* [Questions on the material]
- 1) According to the text on the appointment of an Interim Chief Executive Officer, what annual base salary will Mr. Spindler receive under the Agreement?
- 2) Using the text on the appointment of an Interim Chief Executive Officer, explain in one or two sentences why the Board appointed Mr. Garold Spindler to that role on March 26, 2026.

* [Source extract]

Appointment of Interim
Chief Executive Officer
As a
result of Mr. Thompson’s departure from the Company, on March 26, 2026 (March 27, 2026 in Australia), the Board,
at the recommendation of the Compensation and Nominating Committee of the Board, appointed Mr. Garold Spindler, the current Executive
Chair of the Board and former Chief Executive Officer of the Company, to serve as the Company’s Interim Chief Executive Officer
(“Interim CEO”), effective as of April 1, 2026 (the “Effective Date”). Mr. Spindler will continue to
serve on the Board as a director.
Mr. Spindler,
age 78, has served as Executive Chair of the Board since May 2023, and previously served as Managing Director of the Board and Chief
Executive Officer of the Company from August 2018 to May 2023. Prior to that, Mr. Spindler served as the Chief Executive
Officer of Coronado Group LLC from its formation in 2011 until October 2018. He also served as the Chief Executive Officer at Coronado
Group HoldCo LLC from December 2017 until August 2018. Mr. Spindler has 50 years’ experience in the coal industry
and has held several key executive positions at some of the world’s largest coal companies, including Chief Executive Officer of
UK Coal, President and Chief Executive Officer of Amax Coal Company (U.S.), and President and Chief Executive Officer of Pittston Coal
Company. Mr. Spindler earned both a B.S. and M.S. in Mining Engineering from West Virginia University, and a Masters of Management
from Stanford University.
The terms
of Mr. Spindler’s appointment shall be governed by an employment agreement, dated as of March 27, 2026, between the Company
and Mr. Spindler (the “Agreement”). As of the Effective Date, the Agreement terminates and replaces the prior Employment
Agreement, between the Company and Mr. Spindler, dated May 25, 2023. Pursuant to the Agreement, Mr. Spindler will receive
an annual base salary of $1,250,000 (prorated for the portion of 2026 that he serves as Interim CEO). Additionally, Mr. Spindler
may be eligible to participate in short-term incentive arrangements and other employee benefit plans offered by the Company from time
to time to senior executives, except that Mr. Spindler is not entitled to participate in any long-term incentive plan of the Company.

* [Data under study]
Q: What does ML-DFT (r2SCAN) give for MgMn5AlFe3 (space group Pmm2)?
A: The DOS at the Fermi level is 0.51 per eV per atom.

Task: estimate the ML-r2SCAN+U shifted to the HSE06 gap result for sodium calcium pyrophosphate (space group P-1).
Answer: threshold energy for direct absorption of 10 per micrometer 8.6 eV

Task: estimate the ML-DFT (r2SCAN) result for intermetallic Mg4CuTl3 (space group P4/mmm).
Answer: 11 component of the elastic stiffness tensor in Voigt notation 61 GPa

Q: What does ML-DFT (r2SCAN) give for MoO8SiY2 (space group I-4)?
A: The atomisation energy per atom is 6.6 eV/atom.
Estimates, from a fitted model

# ML-estimated formation enthalpy [eV/at.]; ML-estimated highest zone-center phonon frequency [cm⁻¹]
Yb2Ce3P5 | -1.61, 282
Hf0.95Ni0.05C0.93 | -1.07, 585
NiN (nickel mononitride) | 0.13, 557
HfAl2.89Zn0.11 | -0.40, 337
CsH4CN3 | -0.28, 3763
ReWO4 | -1.80, 782
LuOF (lutetium oxyfluoride) | -4.18, 553
NiHg3PbO6 | -0.75, 640
Co4P3 | -0.54, 449
Ag11.94Tl0.06Ga4S13 | -0.41, 370
NiIn2 | -0.20, 191
Na2HfO3 | -2.91, 577
PRh | -0.71, 440
NdMnV3O9 | -2.75, 883
Li2Mo3O10 (space group C2/c) | -2.08, 980
Fe2.1Ni0.9S | -0.30, 392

Learned estimates of DFT results for possibly hypothetical materials (not simulated directly).

According to ML-r2SCAN, KRb2NaGa4F16 [I-4] (remark: without LO-TO splitting) has a highest Γ-point phonon frequency of 593 1/cm.
At the ML-r2SCAN+rVV10 level, monoclinic Zn2HgTeS2 [#9] (remark: without LO-TO splitting) shows a highest Γ-point phonon frequency of 308 1/cm.
According to ML-r2SCAN, Sr2PCl [R-3m] (remark: without LO-TO splitting) has a highest Γ-point phonon frequency of 247 1/cm.
According to ML-r2SCAN+rVV10, monoclinic GeTa2Te4 [#9] (remark: without LO-TO splitting) has a highest Γ-point phonon frequency of 252 1/cm.
According to ML-HSEsol, monoclinic Mg2GeTe3 [#9] (remark: without LO-TO splitting) has a highest Γ-point phonon frequency of 267 1/cm.
At the ML-r2SCAN level, monoclinic SrCa2AlO4F [#14] (remark: without LO-TO splitting) shows a highest Γ-point phonon frequency of 798 1/cm.
At the ML-r2SCAN level, orthorhombic Mg2RuIn [#71] (remark: without LO-TO splitting) shows a highest Γ-point phonon frequency of 305 1/cm.
At the ML-r2SCAN level, orthorhombic NbY2 [#70] (remark: without LO-TO splitting) shows a highest Γ-point phonon frequency of 179 1/cm.
At the ML-r2SCAN level, Ti3AlNb [R-3m] (remark: without LO-TO splitting) shows a highest Γ-point phonon frequency of 328 1/cm.
At the ML-r2SCAN+rVV10 level, tetragonal C10I6Cl6As2Zn [#117] (remark: without LO-TO splitting) shows a highest Γ-point phonon frequency of 1459 1/cm.
At the ML-r2SCAN level, monoclinic Y12Ga3FeO24 [#8] (remark: without LO-TO splitting) shows a highest Γ-point phonon frequency of 686 1/cm.
According to ML-r2SCANh, monoclinic FrRb(ClO4)2 [#11] (remark: without LO-TO splitting) has a highest Γ-point phonon frequency of 1216 1/cm.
{"formula": "cubic CaF2", "case": "La substituting for Ca (La_Ca)", "xc": "ML-r²SCAN", "remark": "further charges may be stable", "donor level (+/0) above Ev [eV]": 8.23}
{"formula": "Sr3Ga2Re6Te4S11", "sg": "Cccm", "case": "Ho on Ga's site", "xc": "ML-r2SCAN with HSE06 band edges", "remark": "further charges may be stable; 4f levels left out", "donor level (+/0) above Ev [eV]": 0.15}
{"formula": "Ba1 O6 Sb1 Ta1", "sg": "P-31c", "case": "O vacancy (V_O)", "xc": "ML-r2SCAN with HSE06 band edges", "remark": "further charges may be stable", "donor level (+/0) above Ev [eV]": 2.58}
{"formula": "Hf4 N2 O3 S2", "sg": "C2/m", "case": "S vacancy (V_S)", "xc": "ML-r2SCAN with HSE06 band edges", "remark": "further charges may be stable", "donor level (+/0) above Ev [eV]": 2.33}
{"formula": "Nb1 O4 Sc1", "sg": "P2/c", "case": "Ti substituting for Nb (Ti_Nb)", "xc": "ML-HSE06", "remark": "further charges may be stable", "donor level (+/0) above Ev [eV]": 0.90}
{"formula": "Ag1 Se2 Tm1", "sg": "P2_12_12_1", "case": "B substituting for Se (B_Se)", "xc": "ML-r2SCAN with HSE06 band edges", "remark": "further charges may be stable; 4f levels left out", "donor level (+/0) above Ev [eV]": 0.31}
{"formula": "Sr5Al6O14", "sg": "P21/c", "case": "Al on Sr's site", "xc": "ML-DD-RSH-CAM", "remark": "further charges may be stable", "donor level (+/0) above Ev [eV]": 5.77}
{"formula": "Au1 C2 La1 O6", "sg": "Pc", "case": "O self-interstitial (O_i)", "xc": "ML-r2SCAN with HSE06 band edges", "remark": "further charges may be stable", "donor level (+/0) above Ev [eV]": 0.68}
{"formula": "Ca2 Se4 Ti1", "sg": "Fd-3m", "case": "Se antisite on the Ca site (Se_Ca)", "xc": "ML-DD-RSH-CAM", "remark": "further charges may be stable", "donor level (+/0) above Ev [eV]": 0.86}
{"formula": "Ac2 O4 Sr1", "sg": "Pnma", "case": "O vacancy (V_O)", "xc": "ML-r2SCAN with HSE06 band edges", "remark": "further charges may be stable", "donor level (+/0) above Ev [eV]": 4.07}
{"formula": "Ga1 H6 K3", "sg": "Cmc2_1", "case": "H vacancy (V_H)", "xc": "ML-HSE06", "remark": "further charges may be stable", "donor level (+/0) above Ev [eV]": 2.83}
{"formula": "C16H6O8Pb2", "sg": "C2/m", "case": "C vacancy (V_C)", "xc": "ML-DD-RSH-CAM", "remark": "further charges may be stable", "donor level (+/0) above Ev [eV]": 0.70}
{"formula": "As4 Ga2 Mg1 Si1", "sg": "I-42m", "case": "vanadium substituting for Mg", "xc": "ML-HSE06", "remark": "further charges may be stable", "donor level (+/0) above Ev [eV]": 0.75}
{"formula": "YF3", "sg": "P63/m", "case": "interstitial H", "xc": "ML-r2SCAN with HSE06 band edges", "remark": "further charges may be stable", "donor level (+/0) above Ev [eV]": 6.74}
{"formula": "Li6SiWSe8", "sg": "F-43m", "case": "Si on Li's site", "xc": "ML-r2SCAN with HSE06 band edges", "remark": "further charges may be stable", "donor level (+/0) above Ev [eV]": 1.69}
{"formula": "Nb1 S3", "sg": "P2_1/c", "case": "F substituting for S (F_S)", "xc": "ML-HSE06", "remark": "further charges may be stable", "donor level (+/0) above Ev [eV]": 0.30}
{"formula": "Mg1 N5 O2 P3 Ra1", "sg": "P2_1/c", "case": "N vacancy (V_N)", "xc": "ML-DD-RSH-CAM", "remark": "further charges may be stable", "donor level (+/0) above Ev [eV]": 3.75}
{"formula": "La4Si4O13", "sg": "Pc", "case": "interstitial La", "xc": "ML-HSE06", "remark": "further charges may be stable", "donor level (+/0) above Ev [eV]": 4.07}
{"formula": "Mg1 Se2", "sg": "Pa-3", "case": "I substituting for Se (I_Se)", "xc": "ML-HSE06", "remark": "further charges may be stable", "donor level (+/0) above Ev [eV]": 0.97}
{"formula": "BaH2P2O7", "sg": "C2/c", "case": "Eu on Ba's site", "xc": "ML-DD-RSH-CAM", "remark": "further charges may be stable", "donor level (+/0) above Ev [eV]": 4.34}
{"formula": "Mg1 Se1", "sg": "Fm-3m", "case": "H substituting for Se (H_Se)", "xc": "ML-DD-RSH-CAM", "remark": "further charges may be stable", "donor level (+/0) above Ev [eV]": 2.58}
{"formula": "Lu2 O6 W1", "sg": "P2/c", "case": "Zr substituting for Lu (Zr_Lu)", "xc": "ML-r2SCAN with HSE06 band edges", "remark": "further charges may be stable", "donor level (+/0) above Ev [eV]": 3.81}
{"formula": "Cr1 S6 Sc1 Y2", "sg": "P2_1/c", "case": "Al substituting for Cr (Al_Cr)", "xc": "ML-HSE06", "remark": "further charges may be stable", "donor level (+/0) above Ev [eV]": 0.01}
{"formula": "O5PaTa", "sg": "C2/c, No. 15", "case": "substitutional rhodium on the protactinium site", "xc": "ML-HSE06", "remark": "further charges may be stable", "donor level (+/0) above Ev [eV]": 0.70}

According to ML-r2SCAN shifted to the HSE06 gap, Sr2Ga2Te5 in Pbca has a static refractive index n(0) of 2.87.

According to ML-r2SCAN+U+rVV10 shifted to the HSE06 gap, trigonal RbMnCrF6 in P312 has a predicted blueshift of the absorption onset from the bandgap of 0.082 eV.

At the ML-hybrid DFT (HSE06) level, monoclinic Cd4CoSe2O9 in P2_1/m shows an electronic polarizability of 25.9 Å³ per formula unit.

According to ML-r2SCAN+U, monoclinic CaAgCoF6 in C2 has a Debye temperature from the mean phonon frequency of 457 K.

At the ML-DFT (r2SCAN) level, triclinic La13In2 in P-1 shows a reflectance at 633 nm of 68.4 %.

According to ML-DFT (r2SCAN), rhombohedral Nb3MoSeS7 in R3m has a θ_CW of 188 K.

At the ML-r2SCAN shifted to the HSE06 gap level, Ag6W3O8(SeO3)4 in C2/c shows an Abbe number (ν_d) of 24.0.

At the ML-DFT (r2SCAN) level, Ca2BiTaO6 in R3 shows a C12 of 105 GPa.

At the ML-r2SCAN+U level, triclinic LiNb(PO4)F in P-1 (at a temperature of 300 K) shows a % of heat-carrying phonon scattering from 4ph processes of 19.4.

According to ML-DFT (r2SCAN), tetragonal Zr6Si7Rh4Au in I-42m has a reflectance at 650 nm of 51.6 %.

According to ML-DFT (r2SCAN), Ti4Ga2C in I41/amd (remark: probably metallic, and in good metals electrons carry most of the heat) has a minimum lattice thermal conductivity of 1.39 W m⁻¹ K⁻¹.

At the ML-DFT (r2SCAN) level, orthorhombic Mn3FeC3 in Pmm2 shows a largest site-resolved magnetic moment of 2.58 μB.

formula	symmetry	theory	estimated band gap [eV]
BaPtO3	P4mm, tetragonal	ML-HSE	1.14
| Formula | Space group | System | Functional | Remark | Result |
|---|---|---|---|---|---|
| amorphous Ta81Hf19 oxide | - | - | ML-r2SCAN with HSE06's shift | a learned potential made the glass; this method failed a lab check | estimated E$_{Tauc}$ 4.71 eV |
| O$_{6}$ScY$_{3}$ | Ia$\bar{3}$, No. 206 | interstitial Y (Y$_\text{i}$) diffusion, ion charge: 3, path: the easiest | ML-HSE06 on a learned potential's paths | - | migration energy 1.49 eV |
| ML ZrS$_{2}$/Re (10$\bar{1}$0) interface | - | - | ML-r2SCAN+rVV10 with HSE06 band edges | this method failed a lab check | electron Schottky barrier 0.69 eV |
| Ca$_{4}$O$_{6}$Pd | R$\bar{3}$c, No. 167 | - | ML-r2SCAN meta-GGA | - | estimated E$_{gap}$ 2.25 eV |
| Cd$_{3}$Ti/a-Al$_{2}$O$_{3}$ gate stack, with 4.5 O/nm² at the interface | - | - | ML-r2SCAN meta-GGA | a learned potential made the glass | W$_{sep}$ (unrelaxed) 2.53 J/m^2 |
| K$_{3}$Mg$_{2}$Te$_{4}$ | P$\bar{1}$, No. 2 | - | ML-r2SCAN meta-GGA | - | bulk elastic modulus 15.3 GPa |
| Cs5Na5Co5Br8Cl12 | C2221 | - | ML-r2SCAN+U+rVV10 | - | effective mass of electrons 40 m0 |
| PdPtSb$_{6}$ | C2/m, No. 12 | - | ML-r2SCAN+rVV10 | - | G-modulus 41.0 GPa |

1. PdMg8Y4SO22 (space group P63mc), Ag on the Mg site (Ag_{Mg}): ML-DD-RSH-CAM (remark: further charges may be stable) (-1/0) acceptor level above the valence band 3.29 eV
2. SiO2 (space group P3221), Sn on the Si site (Sn_{Si}): ML-PBE0 (remark: further charges may be stable) (-1/0) acceptor level above the valence band 7.03 eV
3. Ga2Sr3P4 (space group C2/c), Mn on the Ga site (Mn_{Ga}): ML-r²SCAN with HSE06 band edges (remark: further charges may be stable) (-1/0) acceptor level above the valence band 0.46 eV
4. IrPS (space group P213), N on the S site (N_{S}): ML-hybrid DFT (HSE06) (remark: further charges may be stable) (-1/0) acceptor level above the valence band 0.54 eV
5. ZnCu2SiTe4 (space group I-42m), Mn on the Si site (Mn_{Si}): ML-hybrid DFT (HSE06) (remark: further charges may be stable) (-1/0) acceptor level above the valence band 0.15 eV
6. Al2InAg3Se6 (space group I-4), vacant Se site (Va_{Se}): ML-DD-RSH-CAM (remark: further charges may be stable) (-1/0) acceptor level above the valence band 2.07 eV
7. ZnSi15HgGe2As15 (space group P-3), vacant As site (Va_{As}): ML-hybrid DFT (HSE06) (remark: further charges may be stable) (-1/0) acceptor level above the valence band 0.36 eV
8. CaP2O6 (space group Cc), C on the O site (C_{O}): ML-DD-RSH-CAM (remark: further charges may be stable) (-1/0) acceptor level above the valence band 6.16 eV
9. ordered GaAs0.8P0.2 (space group R3m), vacant P site (Va_{P}): ML-r²SCAN+rVV10 with HSE06 band edges (remark: further charges may be stable) (-1/0) acceptor level above the valence band 0.66 eV
10. Ca5ZnO6 (space group C2/m), Li on Zn's site: ML-r²SCAN with HSE06 band edges (remark: further charges may be stable) (-1/0) acceptor level above the valence band 0.78 eV
11. Mg3Cd9Te12W9S17 (space group P1), Te-on-Mg antisite (Te_{Mg}): ML-hybrid DFT (HSE06) (remark: further charges may be stable) (-1/0) acceptor level above the valence band 0.91 eV
12. olivine-type Mg2GeS4, Ga on the Ge site (Ga_{Ge}): ML-r²SCAN with HSE06 band edges (remark: further charges may be stable) (-1/0) acceptor level above the valence band 0.72 eV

Machine-learning estimates for materials that may not exist:

We ran ML-r2SCAN+rVV10 with HSE06 band edges on monolayer WSSe (Se side down) on Sn(100) (remark: this method failed a lab check) and found that its electron barrier is 1.04 eV.
When CaNdAlO4 (I4mm) is calculated with ML-HSE, the static dielectric constant is 21.1.
We ran ML-r²SCAN on cubic Ni2BGe (Fm-3m) (remark: without LO-TO splitting) and found that its highest zone-center phonon is 507 cm-1.
We ran ML-r²SCAN on a dilute Ga solute in Ni (Im-3m) and found that its heat of solution from its element is -1.00 eV.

Values estimated by a neural network

When orthorhombic AuBiCu2O3 in P212121, no. 19 is calculated with ML-r2SCAN, quasi-harmonic to first order, the average linear CTE at room temperature (r2SCAN) is 7 ppm/K.
We ran ML-r2SCAN, quasi-harmonic to first order on V6CoRh in Pm-3 and found that its average linear CTE at room temperature (r2SCAN) is 7 ppm/K.
When tetragonal TiPdO3 in P4mm, no. 99 is calculated with ML-r²SCAN, the average linear thermal expansivity at room temperature is 5 ppm/K.
When tetragonal Sn2Al4Ti9C6 in P-4m2, no. 115 is calculated with ML-r2SCAN, quasi-harmonic to first order, the average linear CTE at room temperature (r2SCAN) is 8 ppm/K.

Formula, Symmetry, Case, Theory, Remark, Midgap formation energy [eV]
BiGa2S4, "P4/nnc, no. 126", "sulfur-site chlorine (Cl(S)), at the defect's most favorable μ limit", ML-r2SCAN with HSE06 band edges, further charges may be stable, 0.7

* [Per-task answers]
- 1) $1,250,000, prorated for the portion of 2026 that he serves as Interim CEO.

- 2) The Board appointed him as a result of Mr. Thompson's departure from the Company. It acted at the recommendation of its Compensation and Nominating Committee.